TASKS:
**a)** List every dollar amount given in the notes to financial statements, and state what each one represents.
**b)** Using the notes to financial statements, answer each of these in a full sentence.
(i) In which state was the Company incorporated?
(ii) Which form's instructions were followed in preparing the unaudited financial statements?
(iii) From what has the balance sheet at December 31, 2014 been derived?

ALTONA RESOURCES INC.
NOTES TO FINANCIAL STATEMENTS
June 30, 2015
(Expressed in US Dollars)
(Unaudited)
1. OPERATIONS
Organization
The Company was incorporated in the State of Nevada on April 4, 2011. The Company's plan of operations anticipates purchasing at least one oil and gas lease. There is no assurance we will ever be able to acquire an oil and gas lease or if we do acquire an oil and gas lease, that the oil and gas lease will produce any oil or gas.
Going Concern
The accompanying financial statements have been prepared on a "going concern" basis, which assumes that the Company will continue to realize its assets and discharge its liabilities in the normal course of business. At June 30, 2015, the Company had cash of $0 and a working capital deficit of $45,489. Further, the Company has incurred a net loss of $123,489 for the period from April 4, 2011 (inception) to June 30, 2015. These factors raise substantial doubt regarding the Company's ability to continue as a going concern. These financial statements do not include any adjustments to the recoverability and classification of recorded asset amounts and classification of liabilities that might be necessary should the Company be unable to continue as a going concern.
2. INTERIM FINANCIAL STATEMENTS
The unaudited financial statements as of June 30, 2015 and for the three and six months ended June 30, 2015 and 2014 have been prepared in accordance with accounting principles generally accepted in the United States for interim financial information and with instructions to Form 10-Q. In the opinion of management, the unaudited financial statements have been prepared on the same basis as the annual financial statements and reflect all adjustments, which include only normal recurring adjustments, necessary to present fairly the financial position as of June 30, 2015 and the results of operations and cash flows for periods ended June 30, 2015 and 2014. The financial data and other information disclosed in these notes to the interim financial statements related to these periods are unaudited. The results for the six months ended June 30, 2015 are not necessarily indicative of the results to be expected for any subsequent quarter of the entire year ending December 31, 2015. The balance sheet at December 31, 2014 has been derived from the audited financial statements at that date.

RECORD EXCERPTS:
Computed values

Crystal, Space group, Case, Theory, Result
orthorhombic Ir1 Ni1 Sr1, #74, -, SevenNet-0 (machine-learned potential), "Hill shear modulus 28.22 GPa; VRH-averaged elastic modulus E 77.14 GPa; Poisson's ratio (Hill) 0.367; longitudinal sound speed in the polycrystalline material 3.618 km s⁻¹; speed of sound (shear waves, polycrystal) 1.660 km s⁻¹; θD^el 211.4 K"
Y4RuNi3, I4/mmm, I4/mmm order with 50% unlike pairs, SevenNet-l3i5 (machine-learned potential), Hill shear modulus 24.00 GPa; VRH-averaged elastic modulus E 65.92 GPa; frequency of the highest optical mode at Γ in the computed cell 197.6 cm⁻¹; ΔE relative to the P4/mmm configuration 2.960 meV atom⁻¹; Poisson's ratio (Hill) 0.373; longitudinal sound speed in the polycrystalline material 4.220 km s⁻¹
tetragonal As3 Ga4 Sb1, #115, using the In4As3Sb cell parameters, GFN1-xTB (tight binding), Hill shear modulus 19.63 GPa; VRH-averaged elastic modulus E 46.29 GPa; elastic stiffness c11 50.75 GPa; elastic stiffness c12 8.99 GPa; elastic stiffness c13 12.71 GPa; elastic stiffness c33 46.13 GPa
trigonal Bi1 H1 K1 Tl1, #156, -, PET-OMat-S (machine-learned potential), Hill shear modulus 9.09 GPa; VRH-averaged elastic modulus E 21.91 GPa; elastic stiffness c11 40.21 GPa; elastic stiffness c12 14.90 GPa; elastic stiffness c13 5.33 GPa; elastic stiffness c33 9.85 GPa
Al7P2As3Bi2, R3m, -, PET-OMat-S (machine-learned potential), Hill shear modulus 30.73 GPa; VRH-averaged elastic modulus E 78.39 GPa; elastic stiffness c11 99.20 GPa; elastic stiffness c12 34.10 GPa; elastic stiffness c13 35.63 GPa; elastic stiffness c33 115.8 GPa
monoclinic Au6 Cd1 In1 Sc8, #12, -, PET-OMAD-S (machine-learned potential), "Hill shear modulus 35.59 GPa; VRH-averaged elastic modulus E 95.39 GPa; Poisson's ratio (Hill) 0.340; longitudinal sound speed in the polycrystalline material 3.944 km s⁻¹; speed of sound (shear waves, polycrystal) 1.941 km s⁻¹; θD^el 241.3 K"
trigonal La1 O6 Pt1 Sb1, #162, -, SevenNet-0 (machine-learned potential), Hill shear modulus 36.20 GPa; VRH-averaged elastic modulus E 97.59 GPa; frequency of the highest optical mode at Γ in the computed cell 635.3 cm⁻¹; ΔE relative to the P312 configuration 22.18 meV atom⁻¹; Poisson's ratio (Hill) 0.348; longitudinal sound speed in the polycrystalline material 4.700 km s⁻¹
orthorhombic Al2 Ga2 N5 Sc1, #44, -, r2SCAN, "Hill shear modulus 84.98 GPa; VRH-averaged elastic modulus E 221.7 GPa; Poisson's ratio (Hill) 0.304; longitudinal sound speed in the polycrystalline material 8.270 km s⁻¹; speed of sound (shear waves, polycrystal) 4.385 km s⁻¹"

ANSWERS TO THE EXERCISES:
**a)**
- $0: the Company's cash at June 30, 2015
- $45,489: the Company's working capital deficit at June 30, 2015
- $123,489: the Company's net loss for the period from April 4, 2011 (inception) to June 30, 2015

**b)**
(i) The Company was incorporated in the State of Nevada.
(ii) The unaudited financial statements were prepared in accordance with the instructions to Form 10-Q.
(iii) The balance sheet at December 31, 2014 has been derived from the audited financial statements at that date.